14 regulation departs from the common law a restrictive interpretation is
called for. This too would militate against a power to suspend being
implied - for the conferral of an implied power would extend rather than
restrict the operation of regulation 3(2)(a).
A final observation. As previously observed, sec 4 of the Act, which governs the powers of the Board, confers upon the Board (in subsec (l)(f) ) the power to resile from any agreement. I have already expressed the view that tins provision does not impliedly confer a power to suspend. If that is so, the principal Act, in terms of which the Regulations were framed, does not authorise the suspension of a contract. Any empowering provision to that effect in the Regulations, whether expressly or impliedly conferred, would consequently be ultra vires.

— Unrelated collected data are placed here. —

Relaxed crystal structures

Ho3N2Se (P63/mmc), relaxed in r2SCAN:
{"group": "P6_3/mmc", "cell": {"a": 3.559, "c": 18.522}, "sites": [["Ho", "2a", 0, 0, 0], ["Ho", "4f", "1/3", "2/3", 0.1421], ["N", "4f", "1/3", "2/3", 0.5775], ["Se", "2b", 0, 0, 0.25]]}

Cu3SeBr2 (Imm2), relaxed in r2SCAN:
{"group": "Imm2", "cell": {"a": 3.818, "b": 11.987, "c": 5.773}, "sites": [["Cu", "2a", 0, 0, 0], ["Cu", "4d", 0, 0.3448, 0.0341], ["Se", "2b", 0, 0.5, 0.2685], ["Br", "4d", 0, 0.1683, 0.263]]}

Lu3P2Se (P-3m1), relaxed in r2SCAN:
{"group": "P-3m1", "cell": {"a": 3.916, "c": 9.673}, "sites": [["Lu", "1a", 0, 0, 0], ["Lu", "2d", "1/3", "2/3", 0.3128], ["P", "2d", "1/3", "2/3", 0.836], ["Se", "1b", 0, 0, 0.5]]}

La3As2Se (Immm), relaxed in r2SCAN:
{"group": "Immm", "cell": {"a": 4.361, "b": 6.164, "c": 13.09}, "sites": [["La", "2a", 0, 0, 0], ["La", "4i", 0, 0, 0.3285], ["As", "4j", 0.5, 0, 0.1656], ["Se", "2d", 0.5, 0, 0.5]]}

Lu3Sb2Se (P-3m1), relaxed in r2SCAN:
{"group": "P-3m1", "cell": {"a": 4.2, "c": 10.224}, "sites": [["Lu", "1a", 0, 0, 0], ["Lu", "2d", "1/3", "2/3", 0.3428], ["Sb", "2d", "1/3", "2/3", 0.8261], ["Se", "1b", 0, 0, 0.5]]}

Lu3Sb2Se (Immm), relaxed in r2SCAN:
{"group": "Immm", "cell": {"a": 4.195, "b": 5.943, "c": 12.555}, "sites": [["Lu", "2a", 0, 0, 0], ["Lu", "4i", 0, 0, 0.3389], ["Sb", "4j", 0.5, 0, 0.1684], ["Se", "2d", 0.5, 0, 0.5]]}

La3Bi2Se (P-3m1), relaxed in r2SCAN:
{"group": "P-3m1", "cell": {"a": 4.588, "c": 11.193}, "sites": [["La", "1a", 0, 0, 0], ["La", "2d", "1/3", "2/3", 0.3477], ["Bi", "2d", "1/3", "2/3", 0.8246], ["Se", "1b", 0, 0, 0.5]]}

Sn3Te2Se (P-3m1), relaxed in r2SCAN:
{"group": "P-3m1", "cell": {"a": 4.424, "c": 10.782}, "sites": [["Sn", "1a", 0, 0, 0], ["Sn", "2d", "1/3", "2/3", 0.3479], ["Te", "2d", "1/3", "2/3", 0.8261], ["Se", "1b", 0, 0, 0.5]]}

Relaxed structures: P63/mmc Sr(0001) on Pmmn Cu3Sn(001)

6 cells of Sr(0001) on 4 of Cu3Sn(001), with [11-20] along [100]; the film is strained by +0.1% and −1.7% in the plane and +0.2% along its normal. The learned potential PET-MAD placed the film on the substrate, for up to three pairs of terminations. DFT then relaxed up to 6 Å on each side of the interface, with the rest of the substrate held and the rest of the film rigid, and the same atoms of each slab alone.

The interface (Cu72Sn24Sr24), relaxed in r2SCAN+rVV10:
120
Lattice="4.282 0 0 0 21.8378 0 0 0 40.32" pbc="T T F"
Sn 2.14 0.001 7.415
Sn 2.14 5.46 7.415
Sn 2.14 10.92 7.415
Sn 2.14 16.379 7.415
Cu 2.141 2.728 7.818
Cu 2.141 8.188 7.818
Cu 2.141 13.647 7.818
Cu 2.141 19.107 7.818
Cu 0.002 1.388 8.338
Cu 0 4.071 8.341
Cu 0.002 6.847 8.338
Cu 0 9.53 8.341
Cu 0.002 12.307 8.338
Cu 0 14.99 8.341
Cu 0.002 17.766 8.338
Cu 0 20.449 8.341
Cu 2.141 1.312 9.862
Cu 2.141 4.147 9.861
Cu 2.141 6.771 9.862
Cu 2.141 9.606 9.861
Cu 2.141 12.231 9.862
Cu 2.141 15.066 9.861
Cu 2.141 17.69 9.862
Cu 2.141 20.525 9.861
Cu 4.281 0.001 10.483
Cu 4.281 5.46 10.483
Cu 4.281 10.92 10.483
Cu 4.281 16.379 10.483
Sn 0.002 2.73 10.716
Sn 0.002 8.189 10.716
Sn 0.002 13.649 10.716
Sn 0.002 19.108 10.716
Sn 2.141 0 12.22
Sn 2.141 5.46 12.22
Sn 2.141 10.919 12.22
Sn 2.141 16.378 12.22
Cu 2.141 2.73 12.406
Cu 2.141 8.189 12.406
Cu 2.141 13.649 12.406
Cu 2.141 19.108 12.406
Cu 0 1.378 13.098
Cu 0 4.081 13.098
Cu 0 6.838 13.098
Cu 0 9.541 13.098
Cu 0 12.297 13.098
Cu 0 15 13.098
Cu 0 17.757 13.098
Cu 0 20.459 13.098
Cu 2.141 1.351 14.584
Cu 2.141 4.108 14.584
Cu 2.141 6.811 14.584
Cu 2.141 9.568 14.584
Cu 2.141 12.27 14.584
Cu 2.141 15.027 14.584
Cu 2.141 17.73 14.584
Cu 2.141 20.486 14.584
Cu 4.281 0 15.216
Cu 0.001 10.919 15.216
Cu 0 5.46 15.277
Cu 0 16.378 15.277
Sn 4.281 2.7 15.431
Sn 0.001 8.219 15.431
Sn 0.001 13.619 15.431
Sn 4.281 19.138 15.432
Sn 2.138 -0.001 16.994
Sn 2.142 5.46 17.033
Sn 2.145 10.919 16.994
Sn 2.141 16.379 17.032
Cu 2.139 2.652 17.077
Cu 2.145 8.268 17.079
Cu 2.145 13.572 17.079
Cu 2.138 19.185 17.081
Cu 4.279 3.876 17.762
Cu 0.005 7.044 17.762
Cu 0.005 14.796 17.762
Cu 4.278 17.961 17.763
Cu 4.277 1.361 17.954
Cu 0.006 9.559 17.956
Cu 0.006 12.281 17.955
Cu 4.277 20.476 17.956
Cu 2.134 3.953 19.238
Cu 2.152 6.966 19.24
Cu 2.151 14.874 19.24
Cu 2.133 17.882 19.241
Cu 2.133 1.295 19.414
Cu 2.151 9.626 19.417
Cu 2.151 12.215 19.415
Cu 2.133 20.544 19.418
Cu 0.003 5.46 19.573
Cu 0.002 16.378 19.576
Cu 4.275 0 20.128
Cu 0.009 10.92 20.129
Sn 4.27 2.874 20.357
Sn 0.016 8.046 20.357
Sn 0.016 13.793 20.357
Sn 4.268 18.965 20.357
Sr 2.147 5.456 21.972
Sr 2.144 16.375 21.974
Sr 2.115 1.738 22.523
Sr 2.171 9.175 22.526
Sr 2.171 12.658 22.524
Sr 2.112 20.092 22.528
Sr 3.349 3.651 25.966
Sr 0.977 7.234 25.973
Sr 0.975 14.572 25.974
Sr 3.347 18.154 25.966
Sr 3.422 10.905 26.081
Sr 0.903 21.824 26.088
Sr 3.232 1.149 29.53
Sr 1.091 4.788 29.53
Sr 3.232 8.428 29.53
Sr 1.091 12.068 29.53
Sr 3.232 15.707 29.53
Sr 1.091 19.347 29.53
Sr 3.239 3.63 32.985
Sr 1.098 7.269 32.985
Sr 3.239 10.909 32.985
Sr 1.098 14.549 32.985
Sr 3.239 18.188 32.985
Sr 1.098 21.828 32.985

The strained slab of P63/mmc Sr(0001) alone (Sr24), relaxed in r2SCAN+rVV10:
24
Lattice="4.282 0 0 0 21.8378 0 0 0 24" pbc="T T F"
Sr 3.246 1.127 6.786
Sr 1.105 4.766 6.786
Sr 3.246 8.406 6.786
Sr 1.105 12.046 6.786
Sr 3.246 15.685 6.786
Sr 1.105 19.325 6.786
Sr 3.244 3.597 10.237
Sr 1.103 7.237 10.237
Sr 3.244 10.876 10.237
Sr 1.103 14.516 10.237
Sr 3.244 18.156 10.237
Sr 1.103 21.795 10.237
Sr 3.236 1.101 13.759
Sr 1.095 4.74 13.759
Sr 3.236 8.38 13.759
Sr 1.095 12.02 13.759
Sr 3.236 15.659 13.759
Sr 1.095 19.299 13.759
Sr 3.243 3.581 17.214
Sr 1.102 7.221 17.214
Sr 3.243 10.861 17.214
Sr 1.102 14.501 17.214
Sr 3.243 18.14 17.214
Sr 1.102 21.78 17.214

Relaxed structures: P63/mmc MoS2(0001) on Aem2 Bi2TeO5(100)

5 cells of MoS2(0001) on 1 of Bi2TeO5(100), with [1-100] along [001]; the film is strained by +3.6% and −0.1% in the plane and −0.3% along its normal. The learned potential PET-MAD placed the film on the substrate, for up to three pairs of terminations. DFT then relaxed up to 6 Å on each side of the interface, with the rest of the substrate held and the rest of the film rigid, and the same atoms of each slab alone.

The strained slab of P63/mmc MoS2(0001) alone (20 Mo and 40 S atoms), relaxed in r2SCAN+rVV10:
60
Lattice="5.4944 0 0 2.7472 8.2197 0 0 0 34.56" pbc="T T F"
S 3.913 0.801 6.505
S 1.166 2.445 6.505
S 3.913 4.089 6.505
S 6.66 5.732 6.505
S 3.913 7.377 6.505
Mo 5.755 0.801 8.042
Mo 3.008 2.445 8.042
Mo 5.755 4.088 8.042
Mo 3.008 5.732 8.042
Mo 5.755 7.376 8.041
S 3.912 0.8 9.579
S 1.165 2.445 9.579
S 3.913 4.088 9.579
S 6.659 5.732 9.579
S 3.913 7.376 9.579
S 5.746 0.797 12.648
S 2.998 2.441 12.648
S 5.746 4.085 12.648
S 2.998 5.728 12.648
S 5.746 7.372 12.648
Mo 3.903 0.797 14.189
Mo 1.155 2.441 14.189
Mo 3.903 4.085 14.189
Mo 6.65 5.729 14.189
Mo 3.903 7.373 14.189
S 5.745 0.797 15.732
S 2.997 2.441 15.732
S 5.745 4.085 15.732
S 2.998 5.729 15.732
S 5.745 7.372 15.732
S 3.905 0.797 18.826
S 1.158 2.441 18.826
S 3.905 4.085 18.826
S 6.653 5.729 18.826
S 3.905 7.373 18.826
Mo 5.749 0.796 20.368
Mo 3.002 2.44 20.368
Mo 5.749 4.084 20.368
Mo 3.002 5.728 20.368
Mo 5.749 7.372 20.368
S 3.907 0.795 21.91
S 1.159 2.439 21.91
S 3.907 4.083 21.91
S 6.654 5.727 21.91
S 3.907 7.371 21.91
S 5.737 0.8 24.959
S 2.989 2.444 24.959
S 5.737 4.088 24.959
S 2.989 5.732 24.959
S 5.737 7.376 24.959
Mo 3.893 0.799 26.501
Mo 1.146 2.443 26.501
Mo 3.893 4.087 26.501
Mo 6.641 5.731 26.501
Mo 3.893 7.375 26.501
S 5.736 0.799 28.041
S 2.989 2.443 28.041
S 5.736 4.087 28.041
S 2.989 5.731 28.041
S 5.736 7.375 28.041

Relaxed structures: HfZr2TiO8

One point defect at a time was put into HfZr2TiO8: O vacancy (3-fold site); Zr vacancy; Ti interstitial. The perfect cell has 24 atoms. Its lattice was held, and the atoms relaxed.

HfZr2TiO8 (P-42m), relaxed in PBEsol (VASP):
{"group": "P-42m", "cell": {"a": 5.046, "c": 5.034}, "sites": [["Hf", "1b", 0.5, 0.5, 0.5], ["O", "4n", 0.2133, 0.2133, 0.2877], ["O", "4n", 0.2932, 0.2932, 0.7899], ["Ti", "1c", 0, 0, 0.5], ["Zr", "2e", 0, 0.5, 0]]}

A neutral O vacancy (3-fold site) in HfZr2TiO8 (P-42m), 24-atom cell, relaxed in PBEsol (VASP):
23
Lattice="5.0465 0 5.0342 0 5.0465 5.0342 -5.0465 0 5.0342" pbc="T T T"
Ti -0.016 0.016 2.543
O 1.199 1.064 3.551
O -1.41 1.41 3.919
Zr 2.54 0.016 5.021
Zr -2.542 0.001 5.059
Zr -0.001 2.542 5.059
O -3.554 1.479 6.062
O 1.467 1.49 6.098
O -1.479 3.554 6.062
O 3.997 1.049 6.381
O 1.068 3.979 6.51
O -1.117 1.117 6.559
Hf -2.542 2.542 7.535
Ti -0.017 0.017 7.568
Hf 2.497 2.55 7.567
O 1.044 1.119 8.632
O -1.064 3.848 8.585
O 3.927 4.003 8.632
O -3.584 3.584 9.04
O 1.482 3.564 9.024
Zr -0.016 2.506 10.055
O -1.49 3.58 11.132
O 1.091 3.955 11.558

A neutral Zr vacancy in HfZr2TiO8 (P-42m), 24-atom cell, relaxed in PBEsol (VASP):
{"group": "F222", "cell": {"a": 10.068, "b": 10.093, "c": 10.093}, "sites": [["Hf", "8h", 0.25, 0.25, 0.5008], ["O", "16k", 0.0997, 0.1523, 0.5985], ["O", "16k", 0.1225, 0.1493, 0.1209], ["O", "16k", 0.1359, 0.0985, 0.3638], ["O", "16k", 0.158, 0.117, 0.8453], ["Ti", "8i", 0.25, 0.0113, 0.25], ["Zr", "4b", 0, 0, 0.5], ["Zr", "8j", 0.0001, 0.25, 0.25]]}

A neutral Ti interstitial in HfZr2TiO8 (P-42m), 24-atom cell, relaxed in PBEsol (VASP):
{"group": "I-4m2", "cell": {"a": 7.137, "c": 10.068}, "sites": [["Hf", "2c", 0, 0.5, 0.25], ["Hf", "2d", 0, 0.5, 0.75], ["O", "8i", 0, 0.2173, 0.3577], ["O", "8i", 0, 0.2274, 0.8549], ["O", "8i", 0, 0.2802, 0.6023], ["O", "8i", 0, 0.2811, 0.113], ["Ti", "2b", 0, 0, 0.5], ["Ti", "4e", 0, 0, 0.2427], ["Zr", "8g", 0.2391, 0.2391, 0]]}

Relaxed surfaces of RuZr2Pd2Bi2 (I4/mmm)

Miller indices refer to the conventional cell with roughly a = 3.3 Å, c = 26.0 Å. A slab's termination, or an adsorbate's site, needn't be the most stable one. Unless it was free, the lattice is the bulk crystal's, which may come from another functional.

A (001) slab (2 Bi, 2 Pd, 1 Ru and 2 Zr atoms, net moment 0.1 μB), relaxed in r2SCAN:
7
Lattice="3.3667 0 0 0 3.3667 0 0 0 24.901" pbc="T T F"
Bi 0 0 7.519
Pd 1.683 1.683 9.38
Zr 0 0 10.849
Ru 1.683 1.683 12.45
Zr 0 0 14.052
Pd 1.683 1.683 15.521
Bi 0 0 17.382
Relaxed structures: GaAlSb2

The amount of Si in GaAlSb2 was varied, by putting it in place of one Ga atom (site 1 of 3) in cells of 36 and 24 atoms. In each cell the atoms and the lattice relaxed.

Si substituting for Ga (site 1 of 3) in GaAlSb2 (P3m1), 11.1% Si, relaxed in LDA (VASP):
{"group": "P31m", "cell": {"a": 7.467, "c": 21.13}, "sites": [["Al", "1a", 0, 0, 0.0027], ["Al", "2b", "1/3", "2/3", 0.0013], ["Al", "3c", 0, 0.3321, 0.8334], ["Al", "3c", 0, 0.3334, 0.4992], ["Ga", "1a", 0, 0, 0.3318], ["Ga", "2b", "1/3", "2/3", 0.3331], ["Ga", "2b", "1/3", "2/3", 0.6642], ["Ga", "3c", 0, 0.3341, 0.1686], ["Sb", "1a", 0, 0, 0.2074], ["Sb", "1a", 0, 0, 0.5435], ["Sb", "1a", 0, 0, 0.8763], ["Sb", "2b", "1/3", "2/3", 0.2086], ["Sb", "2b", "1/3", "2/3", 0.5407], ["Sb", "2b", "1/3", "2/3", 0.8748], ["Sb", "3c", 0, 0.332, 0.3736], ["Sb", "3c", 0, 0.3339, 0.7069], ["Sb", "3c", 0, 0.3342, 0.0437], ["Si", "1a", 0, 0, 0.6674]]}

Si substituting for Ga (site 1 of 3) in GaAlSb2 (P3m1), 16.7% Si, relaxed in LDA (VASP):
24
Lattice="4.3258 0 0 -2.1629 3.7462 0 0 0 41.9678" pbc="T T T"
Al 2.163 1.249 0.052
Sb 2.163 1.249 2.727
Al 0 0 3.587
Sb 0 0 6.262
Si 2.163 1.249 6.976
Sb 2.163 1.249 9.545
Al 0 0 10.394
Sb 0 0 13.049
Ga 2.163 1.249 13.91
Sb 2.163 1.249 16.54
Ga 0 0 17.382
Sb 0 0 20.017
Al 2.163 1.249 20.903
Sb 2.163 1.249 23.564
Al 0 0 24.458
Sb 0 0 27.12
Ga 2.163 1.249 27.989
Sb 2.163 1.249 30.623
Al 0 0 31.507
Sb 0 0 34.171
Ga 2.163 1.249 35.026
Sb 2.163 1.249 37.665
Ga 0 0 38.5
Sb 0 0 41.145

In my view, therefore, the Board acted beyond its powers in suspending the contracts with the appellants. The suspension was accordingly a nullity. The appellants sought relief in the form of a final

15 interdict. A more appropriate form of relief, and one which gives formal
effect to this judgment and obviates uncertainty, would be an order setting
aside the suspension of the contracts, even though such an order may not
strictly be necessary.
This judgment does not preclude the Board from exercising such powers as it might have under the Act and Regulations to cancel the contracts with the appellants, subject to any valid defences the appellants may raise.
In the result the following order is made:
(1)      The appeal is allowed, with costs;
Paragraphs 1 and 2 of the order made by the court a quo, insofar as they relate to the present respondents, are set aside, and there is substituted in their stead the following:
"1. The purported suspension by the first respondent of the contract entered into between the first applicant

and the Province of the Eastern Cape in relation to the supply of 4000 typewriters, and the contract between second applicant and the Province of the Eastern Cape in relation to the supply of 4000 typists' desks and chairs, is set aside;
2. The first and second respondents are ordered, jointly and severally, the one paying the other to be absolved, to pay the costs of the applicants."